The Price Point Conundrum - How the Sustainable Farmer Can Afford Her Own Tomato
Description
The dream of the food movement is a system where all eaters, wealthy or
not, have access to affordable, healthy, sustainable food, while
producers earn a fair price for their product.
Can that dream
become reality? A few pennies more to the producer could significantly
increase a tomato’s price once it has traveled through the supply chain.
Coupled with a host of other price pressures, it might appear that
there is no solution outside of government or philanthropic aid.
As
you’ll learn in this webinar, this is simply not the case. We present building blocks for real solutions, looking at the constraints
in a new and different way. Our webinar presenters represent links in a
functioning food value chain that discovered some answers to the price
point conundrum.
Recording
Slides
Download the slides for this presentation
Presenter Bios
Barney Hodges
Owner – Sunrise Orchards, Inc
Owner - Vermont Refrigerated Storage
Raised in the apple business Barney grew up on the farm at Sunrise Orchards, always keenly interested in all parts of the business. Over the years he has done all the jobs that occur from cutting root suckers and pruning, to picking and packing, to driving the truck, the forklift and the mower. Barney now mostly spends his time doing the big picture planning, apple sales and development and management of his storage facility in Shoreham, VT. Barney is convinced that the wholesale model of family farming is challenged, but possible with vertical integration, innovation and a strong entrepreneurial spirit that achieves diversification by capitalizing on a business’s strengths. At Sunrise Orchards and Vermont Refrigerated Storage those strengths are their investments in infrastructure and their strong commitment to quality and customers.

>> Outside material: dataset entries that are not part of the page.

Estimated by a model fitted to DFT

crystal	space group	case	method	remark	E(2+/3+) - E_VBM [eV]
alpha-Al2O3	R-3c, No. 167	complex of Zr replacing Al and a Cu interstitial (Zr_Al–Cu_i)	ML-estimated HSE	shallow levels aren't counted	2.16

Estimated by a model fitted to DFT

With ML-HSE06, we obtain for C occupying one Zr site adjacent to an interstitial C atom in monoclinic ZrO2 (remark: shallow levels aren't counted) a transition level above valence band (-2/-4) of 4.57 eV.

With estimated r2SCAN, we obtain for interstitial N diffusion in Y3Al5O12 [Ia-3d] (garnet, charge +1) a long-range migration barrier of 1.09 eV.

Calculations on a complex of Ca substituting for In and interstitial F in bixbyite In2O3 with surrogate HSE06 yield an energy gain upon Ca_In(0) + F_i(0) → Ca_In–F_i(0) of 0.84 eV.

Calculations on Cu substituting for Ga paired with Zr at a Ga site in zinc-blende GaAs with ML-HSE06 (remark: shallow levels aren't counted) yield a charge transition level (0/-1) below the conduction band minimum of 1.12 eV.

Calculations on interstitial Li with the Co_i defect as its nearest neighbour in diamond-cubic Ge [Fd-3m] with ML-predicted HSE06 (remark: shallow levels aren't counted) yield a ε(+2/0) referenced to the valence band edge of 0.65 eV.

Calculations on La on Hf's site next to interstitial Fe in HfO2 [Pca21] with surrogate HSE06 yield a binding energy (attraction positive) for La_Hf(-1) + Fe_i(+3) → La_Hf–Fe_i(+2) of 0.81 eV.

Calculations on a complex of In replacing an Y atom and Mo replacing an Y atom in cubic Y2O3 with surrogate HSE06 (remark: shallow levels aren't counted) yield a CBM-referenced depth of ε(-2/-3) of 0.11 eV.

Calculations on interstitial vanadium diffusion in rhombohedral LiTaO3 (q = +3) with ML-predicted r2SCAN meta-GGA yield a migration barrier of 2.25 eV.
Estimates for ideal, clean interfaces

surrogate r2SCAN+rVV10 gives the orthorhombic Nb5B6(010)/hexagonal ZnO(10-10) interface (remark: this method failed a lab check: work of separation) a W_sep of 2.59 J/m2.

surrogate r2SCAN+rVV10 predicts that the fcc Ac(111)/orthorhombic LaYO3(110) interface (remark: this method failed a lab check: work of separation) has a W_sep of 1.25 J/m2.

surrogate r2SCAN+rVV10 gives I4/mmm HfH2(101) on Pm-3m ScPd3(100) a W_sep of 3.19 J/m2.

surrogate r2SCAN+rVV10 gives the cubic MgAu(100)/cubic LaRh2(111) interface a W_sep of 2.42 J/m2.

surrogate r2SCAN+rVV10 gives the cubic Ni3Ge(110)/rhombohedral NaInSe2(10-14) interface (remark: this method failed a lab check: work of separation) a W_sep of 1.83 J/m2.

surrogate r2SCAN+rVV10 gives the cubic Li2S(111)/orthorhombic Ba2ZnBi2(110) interface a W_sep of 0.45 J/m2.

surrogate r2SCAN+rVV10 predicts that the Cu3Au-type PaIr3(111)/tetragonal CuAl2(110) interface has a W_sep of 3.88 J/m2.

surrogate r2SCAN+rVV10 gives C2/m NiPS3(001) on P-4m2 AlInP2(100) [zincblende (110)] a W_sep of 0.33 J/m2.

surrogate r2SCAN+rVV10 gives the trigonal Ag2F(10-10)/cubic InSb(100) interface (remark: this method failed a lab check: work of separation) a W_sep of 1.13 J/m2.

surrogate r2SCAN+rVV10 gives Pd(001)/Co2Si-structured Ni2Si(100) (remark: this method has passed no lab check, and failed one on pairs that react) a W_sep of 3.82 J/m2.

surrogate r2SCAN+rVV10 predicts that the tetragonal Nb4O5(100)/cubic CsHgF3(100) interface (remark: this method failed a lab check: work of separation) has a W_sep of 4.33 J/m2.

surrogate r2SCAN+rVV10 gives the bcc V(110)/rhombohedral CaSnF6(11-20) interface (remark: this method failed a lab check: work of separation) a W_sep of 2.67 J/m2.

Estimates for ideal, clean interfaces

1. Lu(10-11) (P63/mmc)/Y5Si3(10-10) (P63/mcm) junction: ML-predicted r2SCAN+rVV10 separation work 2.53 J m⁻²
2. Ti(0001) on Ca-ended CaSnO3(010) (orthorhombic perovskite structure): ML-predicted r2SCAN+rVV10 (remark: this method failed a lab check: a work of adhesion's change between two substrates) ideal work of separation (W_sep) 2.09 J m⁻²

Estimates for ideal, clean interfaces

With estimated r²SCAN+rVV10, we obtain for orthorhombic Sr2PdO3(001) grown on tetragonal MgF2(100) an ideal work of separation of 0.4 J/m2.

Surrogate-model predictions

zinc-blende GaP [F-43m], B-on-Ga substitution paired with a single Ga vacancy at nearest-neighbour distance
functional: estimated HSE06
binding energy (positive if they attract) (B_Ga(0) + v_Ga(-2) → B_Ga–v_Ga(-2)): 0.17 eV

beta-Ga2O3 [C2/m], Hf-on-Ga substitution paired with a single As atom replacing O at nearest-neighbour distance
functional: ML-predicted HSE06
association energy for As_O(0) + Hf_Ga(+1) → As_O–Hf_Ga(+1): -0.28 eV

beta-Si3N4 [P63/m], interstitial H atom with the Sn-on-Si substitution as its nearest neighbour
functional: surrogate HSE06
binding energy with the Fermi level at mid-gap: 0.14 eV

monoclinic HfO2 [P21/c], Cr_i-N_i pair
functional: estimated HSE06
stabilization energy of the pair in Cr_i(+3) + N_i(+2) → Cr_i–N_i(+5): -0.96 eV

wurtzite ZnO, nearest-neighbor pair of Ta at a Zn site and an In_Zn substitution
functional: ML-predicted HSE06
complex binding energy for total charge +4: -1.28 eV

theta-Al2O3, Ba_Al-Cd_Al pair
functional: ML-HSE06
complex binding energy, Ba_Al(+1) + Cd_Al(+1) → Ba_Al–Cd_Al(+2): 0.29 eV

HfZrO4 [Pc], interstitial H next to interstitial Na, an ordered alloy
functional: ML-estimated HSE06
binding energy (positive if they attract) (H_i(-1) + Na_i(+1) → H_i–Na_i(0)): 0.41 eV

zinc-blende InP, nearest-neighbour pair of Ga occupying one P site and Li on the In sublattice
functional: surrogate HSE06
energy lowering upon pairing, Ga_P(+1) + Li_In(-1) → Ga_P–Li_In(0): 1.81 eV

2H-MoS2 [P63/mmc], one Ga atom in place of a host S atom paired with substitutional Sn on the Mo site at nearest-neighbour distance
functional: ML-HSE06
binding energy evaluated at mid-gap: 0.96 eV

wurtzite AlN, Sc-on-Al substitution and substitutional Cl on the N site on neighbouring sites
functional: ML-estimated HSE06
binding energy (positive if they attract) (Cl_N(+2) + Sc_Al(0) → Cl_N–Sc_Al(+2)): 0.23 eV

4H-SiC, substitutional Au on the Si site in the first coordination shell of one Sc atom in place of a host Si atom
functional: ML-estimated HSE06
binding energy of the -2 complex: -0.15 eV

low quartz (SiO2), Y_Si substitutional defect in the first coordination shell of the Fe_i defect
functional: ML-predicted HSE06
complex binding energy with E_F at the conduction band's bottom: 0.45 eV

Machine-learned estimates follow: all values approximate what the named method would give, and none is a calculation or measurement. Some random noise has been added.

The ML-HSE06 value of the defect-pair binding energy for vanadium substituting for Te next to the Mo vacancy in monolayer MoTe2 (remark: all defects neutral) is 2.7 eV.
In this work, the sequential binding energy (energy with which the preformed neutral cluster holds one further neutral interstitial) for the defect in Si made by adding an extra Zr atom between lattice sites to the vacancy-centred S3V cluster at the ML-HSE06 level is about 2.29 eV.
[ML-HSE06] The total association energy (energy released when the vacancy and all dopants come together, all species neutral) for a cluster of three Te and one Al substituted next to a vacancy in silicon is about 9.1 eV.
With ML-HSE06, the association energy (energy released on pairing, with all species neutral) for the nearest-neighbour configuration of one Mn atom in an interstitial position and a single Ag atom replacing Si in SiGe, ordered as zinc blende (the real alloy is random) is 1.4 eV.
The predicted relaxed separation work for Ni(001) on RuO2(110) (rutile structure) with C at a dose of 8.9e14 cm^-2 where the two meet (remark: not checked against measurements), using ML-r2SCAN, is about 1.55 J/m2.
For the nearest-neighbour pair of Br on the O sublattice and an interstitial Mo atom in TiO2 (P42/mnm), the defect-pair binding energy (all species neutral, positive for attraction) at the ML-HSE06 level of theory is -0.6 eV.
Q: What is the ML-HSE06 neutral binding energy (referenced to the two isolated neutral defects, positive if pairing is favoured) for a pair of adjacent defects in bulk 2H-WSe2 comprising Pt occupying one W site and the Mo interstitial? A: 3.58 eV.
Q: What is the ML-r2SCAN relaxed work of separation for wurtzite-type ZnO(11-20) coated with In(101), with 12.1 atoms of H per square nanometre at the boundary (remark: not checked against measurements)? A: about 0.1 J/m².
Checked the ML-r2SCAN+rVV10 relaxed separation work (lower of the values for leaving the impurity on the film or on the substrate) for the Mo(110)-on-V-ended V3Si(001) (A15 structure) interface carrying a sheet density of 6.9e14 O atoms per cm² (remark: this method has passed no lab check, and failed one on pairs that react) and got 2.7 J/m2.
The work of adhesion (energy per area to part the interface into relaxed surfaces, leaving the impurity where the energy is lower) obtained with ML-r2SCAN+rVV10 for Pb(001) in contact with TiO2-ended cubic perovskite-type SrTiO3(001) across an interface containing 7.4 atoms of O per square nanometre (remark: this method failed a lab check: a work of adhesion's change between two substrates) is 0.5 J/m2.
Property: relaxed separation work (lower of the values for leaving the impurity on the film or on the substrate); system: the interface between Ta(110) and Mn5Si3-type Ti5Si3(10-10) containing Ti at 9.2 atoms per nm² (remark: not checked against measurements); ML-r2SCAN value: 3.7 J/m2.
We report the ML-r2SCAN interface segregation energy for S on the Ge sublattice at the buried interface of VRh3-covered Ge(001) (remark: an idealized interface) as -2.3 eV.
Surrogate-model predictions

At the surrogate r2SCAN level, mobile interstitial F with charge -1 in zinc-blende ZnS shows a long-range migration barrier of 1.2 eV. According to ML-r2SCAN, Ti interstitial carrying total charge +1 in CdTe (zinc-blende) has a rate-limiting migration barrier of 1.03 eV. At the estimated r2SCAN level, W migration by the interstitial mechanism in Y3Al5O12 (Ia-3d) (garnet, charge +1) shows a migration barrier of 1.25 eV. At the ML-estimated r2SCAN level, P_O + V_O complex in the -1 charge state in Y2O3 (bixbyite) shows an energy barrier for diffusion (excluding formation) of 2.81 eV. According to ML-r2SCAN, the +3 state of As(i) in AlN (P63mc) (wurtzite) has a migration barrier of 1.63 eV. At the ML-r2SCAN level, vacancy-mediated La diffusion in ZnO (P63mc) (wurtzite, on Zn's site, paired with a vacancy of Zn, charge -1) shows an activation energy for migration of 1.77 eV. According to ML-r2SCAN, interstitial Re diffusion in HfO2 (P21/c) (monoclinic, charge +3) has a hopping barrier for long-range diffusion of 3.14 eV. According to ML-estimated HSE06, the 0 state of Mn on interstitial sites in 4H-SiC has a migration barrier of 2.53 eV. According to surrogate r2SCAN, interstitial Mo atoms in the +1 charge state in ZnTe (F-43m) (zinc-blende) has a migration barrier of 0.6 eV. According to ML-r2SCAN, the N_Ti-V_Ti pair in Ti (P63/mmc) (hcp) has a kinetic barrier to long-range diffusion of 1.43 eV. At the ML-r2SCAN level, Cr(Co) diffusing via V(Co) in fluorite-type CoSi2 shows a hopping barrier for long-range diffusion of 2.53 eV. At the estimated r2SCAN level, interstitially diffusing Ga, q = +3 in CaF2 (Fm-3m) (fluorite-type) shows a migration barrier of 1.88 eV. At the estimated r2SCAN level, Co in interstitial configuration in the 0 charge state in AlAs (F-43m) (zinc-blende) shows a rate-limiting migration barrier of 0.42 eV. At the ML-predicted r2SCAN level, W interstitial with charge +3 in Cu2O (Pn-3m) (cuprite) shows an energy barrier for diffusion (excluding formation) of 1.08 eV. According to ML-predicted HSE06, N_O with a neighbouring V_O in the +3 charge state in GeO2 (P3121) (α-quartz) has a migration enthalpy of 2.64 eV. According to ML-estimated HSE06, niobium migration by the vacancy mechanism in ZrO2 (P42/nmc) (tetragonal, on Zr's site, paired with a vacancy of Zr, charge -3) has a long-range migration barrier of 3.61 eV.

A graduate of Middlebury College, Barney operates the farm with his wife and business partner Christiana Hodges. Together they have three kids, Sophie, Sam and Malia and all look forward to a strong future in the produce world.
Michael Rozyne
Michael Rozyne is founder and managing director of Red Tomato, a not-for-profit marketing organization whose mission is connecting farmers and consumers through marketing, trade, and education. Red Tomato holds a passionate belief that a family-farm, locally-based, ecological, fair trade food system is the way to a better tomato. Red Tomato coordinates distribution of produce from several dozen family farmers to supermarkets in greater metropolitan Boston.
Before Red Tomato, Michael co-founded and served as director of marketing for Equal Exchange, a fair trade food business that trades directly with small farmer coffee-cocoa-tea cooperatives in Latin America, Africa, and Asia. Equal Exchange employs 90 people (more than 60 are owners of the company), has annual revenues of $23 million, and distributes coast to coast through natural food stores, food co-ops, universities, restaurants, and supermarkets nationwide.
Before Equal Exchange, 1981-1985, Rozyne was head buyer and marketing manager for Northeast Cooperatives in Brattleboro, Vermont. Between 1978-1980, he was marketing manager for Estabrook Farm in Yarmouth, Maine, a diversified vegetable and greenhouse operation.
Rozyne lives on a homestead in Middleborough, Mass. with his wife and two daughters.